* Richard Biener:

> On August 20, 2019 5:19:33 PM GMT+02:00, Nathan Sidwell <nat...@acm.org> 
> wrote:
>>On 7/26/19 6:03 AM, Iain Sandoe wrote:
>>> Hello Sebastian,
>>> 
>>>> On 26 Jul 2019, at 10:19, Florian Weimer <fwei...@redhat.com> wrote:
>>
>>>> C++ coroutines are stackless.  I don't think any new low-level
>>run-time
>>>> support will be needed.
>>> 
>>> correct, C++20 coroutines and threading mechanisms are orthogonal
>>> facilities; one can use (IS C++20) coroutines on top of a threaded
>>system
>>> or in a single-threaded environment.
>>> 
>>> Two places I see them as being a go-to facility in embedded systems
>>are:
>>>   * co-operative multi-tasking UIs on single-threaded platforms.

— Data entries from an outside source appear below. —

Relaxed crystal structures

MnCo2Ir (P4/mmm), relaxed in r2SCAN:
{"group": "P4/mmm", "cell": {"a": 2.942, "c": 5.878}, "sites": [["Mn", "1a", 0, 0, 0], ["Co", "2h", 0.5, 0.5, 0.2503], ["Ir", "1b", 0, 0, 0.5]]}

MnCo2Ir (I-4m2), relaxed in r2SCAN:
{"group": "I-4m2", "cell": {"a": 3.71, "c": 7.185}, "sites": [["Mn", "2a", 0, 0, 0], ["Co", "2b", 0, 0, 0.5], ["Co", "2c", 0, 0.5, 0.25], ["Ir", "2d", 0, 0.5, 0.75]]}

MnCo2Ir (Pmmm), relaxed in r2SCAN:
{"group": "Pmmm", "cell": {"a": 3.741, "b": 3.626, "c": 10.934}, "sites": [["Mn", "1a", 0, 0, 0], ["Ir", "1f", 0.5, 0.5, 0], ["Mn", "2s", 0.5, 0, 0.1782], ["Ir", "2r", 0, 0.5, 0.1792], ["Co", "2q", 0, 0, 0.3517], ["Co", "2t", 0.5, 0.5, 0.3516], ["Co", "1d", 0.5, 0, 0.5], ["Co", "1g", 0, 0.5, 0.5]]}

MnCo2Ir (Cmcm), relaxed in r2SCAN:
{"group": "Cmcm", "cell": {"a": 5.876, "b": 8.287, "c": 4.172}, "sites": [["Ir", "4c", 0, 0.3758, 0.25], ["Mn", "4c", 0, 0.8748, 0.25], ["Co", "8g", 0.2481, 0.1259, 0.25]]}

MnCo2Ir (Fm-3m), relaxed in r2SCAN:
{"group": "Fm-3m", "cell": {"a": 5.88}, "sites": [["Mn", "4a", 0, 0, 0], ["Ir", "4b", 0.5, 0.5, 0.5], ["Co", "8c", 0.25, 0.25, 0.25]]}

MnCo2Ir (Pmmm), relaxed in r2SCAN:
{"group": "Pmmm", "cell": {"a": 3.864, "b": 3.757, "c": 64.385}, "sites": [["Mn", "1a", 0, 0, 0], ["Ir", "1f", 0.5, 0.5, 0], ["Mn", "2s", 0.5, 0, 0.0296], ["Ir", "2r", 0, 0.5, 0.0297], ["Mn", "2q", 0, 0, 0.0593], ["Ir", "2t", 0.5, 0.5, 0.0593], ["Mn", "2s", 0.5, 0, 0.0889], ["Ir", "2r", 0, 0.5, 0.0889], ["Mn", "2q", 0, 0, 0.1185], ["Ir", "2t", 0.5, 0.5, 0.1185], ["Mn", "2s", 0.5, 0, 0.1482], ["Ir", "2r", 0, 0.5, 0.1482], ["Mn", "2q", 0, 0, 0.1778], ["Ir", "2t", 0.5, 0.5, 0.1778], ["Mn", "2s", 0.5, 0, 0.2075], ["Ir", "2r", 0, 0.5, 0.2074], ["Mn", "2q", 0, 0, 0.2369], ["Ir", "2t", 0.5, 0.5, 0.2372], ["Mn", "2s", 0.5, 0, 0.2666], ["Ir", "2r", 0, 0.5, 0.2667], ["Co", "2q", 0, 0, 0.294], ["Co", "2t", 0.5, 0.5, 0.2942], ["Co", "2s", 0.5, 0, 0.3163], ["Co", "2r", 0, 0.5, 0.3165], ["Co", "2q", 0, 0, 0.3394], ["Co", "2t", 0.5, 0.5, 0.3395], ["Co", "2s", 0.5, 0, 0.3624], ["Co", "2r", 0, 0.5, 0.3624], ["Co", "2q", 0, 0, 0.3853], ["Co", "2t", 0.5, 0.5, 0.3853], ["Co", "2s", 0.5, 0, 0.4082], ["Co", "2r", 0, 0.5, 0.4083], ["Co", "2q", 0, 0, 0.4312], ["Co", "2t", 0.5, 0.5, 0.4312], ["Co", "2s", 0.5, 0, 0.4541], ["Co", "2r", 0, 0.5, 0.4541], ["Co", "2q", 0, 0, 0.4771], ["Co", "2t", 0.5, 0.5, 0.4771], ["Co", "1d", 0.5, 0, 0.5], ["Co", "1g", 0, 0.5, 0.5]]}

MnCo2Ir (P4/mmm), relaxed in r2SCAN:
{"group": "P4/mmm", "cell": {"a": 4.158, "c": 2.945}, "sites": [["Mn", "1a", 0, 0, 0], ["Ir", "1c", 0.5, 0.5, 0], ["Co", "2e", 0, 0.5, 0.5]]}

MnCo2Ir (P4mm), relaxed in r2SCAN:
{"group": "P4mm", "cell": {"a": 3.927, "c": 12.886}, "sites": [["Mn", "1a", 0, 0, 0.008], ["Mn", "1b", 0.5, 0.5, 1.0025], ["Ir", "2c", 0.5, 0, 0.141], ["Mn", "1a", 0, 0, 0.2804], ["Mn", "1b", 0.5, 0.5, 0.2794], ["Ir", "2c", 0.5, 0, 0.4182], ["Co", "1a", 0, 0, 0.5475], ["Co", "1b", 0.5, 0.5, 0.5495], ["Co", "2c", 0.5, 0, 0.6557], ["Co", "1a", 0, 0, 0.7675], ["Co", "1b", 0.5, 0.5, 0.7681], ["Co", "2c", 0.5, 0, 0.8724]]}

MnCo2Ir (P4/nmm), relaxed in r2SCAN:
{"group": "P4/nmm", "origin": 1, "cell": {"a": 4.009, "c": 12.323}, "sites": [["Mn", "2a", 0, 0, 0], ["Ir", "2c", 0, 0.5, 0.1387], ["Ir", "2c", 0, 0.5, 0.861], ["Co", "4f", 0, 0, 0.2704], ["Mn", "2c", 0, 0.5, 0.385], ["Co", "2c", 0, 0.5, 0.6173], ["Co", "2b", 0, 0, 0.5]]}

MnCo2Ir (P4/mmm), relaxed in r2SCAN:
{"group": "P4/mmm", "cell": {"a": 4.019, "c": 12.302}, "sites": [["Mn", "1a", 0, 0, 0], ["Mn", "1c", 0.5, 0.5, 0], ["Ir", "4i", 0, 0.5, 0.1403], ["Mn", "2g", 0, 0, 0.2693], ["Co", "2h", 0.5, 0.5, 0.2765], ["Co", "4i", 0, 0.5, 0.388], ["Co", "1b", 0, 0, 0.5], ["Co", "1d", 0.5, 0.5, 0.5]]}

MnCo2Ir (P4/mmm), relaxed in r2SCAN:
{"group": "P4/mmm", "cell": {"a": 3.915, "c": 64.14}, "sites": [["Mn", "1a", 0, 0, 0], ["Mn", "1c", 0.5, 0.5, 0], ["Ir", "4i", 0, 0.5, 0.0278], ["Mn", "2g", 0, 0, 0.0557], ["Mn", "2h", 0.5, 0.5, 0.0557], ["Ir", "4i", 0, 0.5, 0.0836], ["Mn", "2g", 0, 0, 0.1115], ["Mn", "2h", 0.5, 0.5, 0.1115], ["Ir", "4i", 0, 0.5, 0.1393], ["Mn", "2g", 0, 0, 0.1672], ["Mn", "2h", 0.5, 0.5, 0.1672], ["Ir", "4i", 0, 0.5, 0.195], ["Mn", "2g", 0, 0, 0.223], ["Mn", "2h", 0.5, 0.5, 0.223], ["Ir", "4i", 0, 0.5, 0.2507], ["Mn", "2g", 0, 0, 0.2769], ["Co", "2h", 0.5, 0.5, 0.2786], ["Co", "4i", 0, 0.5, 0.3008], ["Co", "2g", 0, 0, 0.3231], ["Co", "2h", 0.5, 0.5, 0.3227], ["Co", "4i", 0, 0.5, 0.345], ["Co", "2g", 0, 0, 0.3673], ["Co", "2h", 0.5, 0.5, 0.3672], ["Co", "4i", 0, 0.5, 0.3893], ["Co", "2g", 0, 0, 0.4114], ["Co", "2h", 0.5, 0.5, 0.4115], ["Co", "4i", 0, 0.5, 0.4336], ["Co", "2g", 0, 0, 0.4558], ["Co", "2h", 0.5, 0.5, 0.4557], ["Co", "4i", 0, 0.5, 0.4779], ["Co", "1b", 0, 0, 0.5], ["Co", "1d", 0.5, 0.5, 0.5]]}

MnCo2Ir (P4/nmm), relaxed in r2SCAN:
{"group": "P4/nmm", "origin": 1, "cell": {"a": 4.15, "c": 11.737}, "sites": [["Ir", "2a", 0, 0, 0], ["Mn", "2c", 0, 0.5, 0.1341], ["Mn", "2c", 0, 0.5, 0.8653], ["Co", "4f", 0, 0, 0.2591], ["Ir", "2c", 0, 0.5, 0.3784], ["Co", "2c", 0, 0.5, 0.6204], ["Co", "2b", 0, 0, 0.5]]}

MnCo2Ir (P4/nmm), relaxed in r2SCAN:
{"group": "P4/nmm", "origin": 2, "cell": {"a": 3.928, "c": 31.923}, "sites": [["Mn", "2c", 0.25, 0.25, 0.2247], ["Mn", "2c", 0.25, 0.25, 0.3325], ["Mn", "2c", 0.25, 0.25, 0.4442], ["Mn", "2c", 0.25, 0.25, 0.5558], ["Mn", "2c", 0.25, 0.25, 0.6675], ["Co", "2a", 0.75, 0.25, 0], ["Co", "2c", 0.25, 0.25, 0.0441], ["Co", "2c", 0.25, 0.25, 0.1323], ["Co", "2c", 0.25, 0.25, 0.7786], ["Co", "2c", 0.25, 0.25, 0.8668], ["Co", "2c", 0.25, 0.25, 0.9557], ["Co", "4f", 0.75, 0.25, 0.0885], ["Co", "4f", 0.75, 0.25, 0.177], ["Ir", "2b", 0.75, 0.25, 0.5], ["Ir", "4f", 0.75, 0.25, 0.2769], ["Ir", "4f", 0.75, 0.25, 0.3884]]}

>>>   * async I/O completion by continuations, rather than callbacks.
>>
>>There are cases where the overhead of threads is too expensive.  For 
>>instance hiding (cache-missing) load latencies by doing other work
>>while 
>>waiting -- a context switch at that point is far too expensive.
>
> But are coroutines so much lower latency (and a context switch does
> not involve cache misses on its own?). For doing useful work in this
> context CPU designers invented SMT...

I think the idea is that you don't have to worry about synchronizing
multiple threads to reap the benefits from hardware parallelism.  For
hiding memory access latency, that could be important because the
synchronization overhead could easily eat up any potential benefits.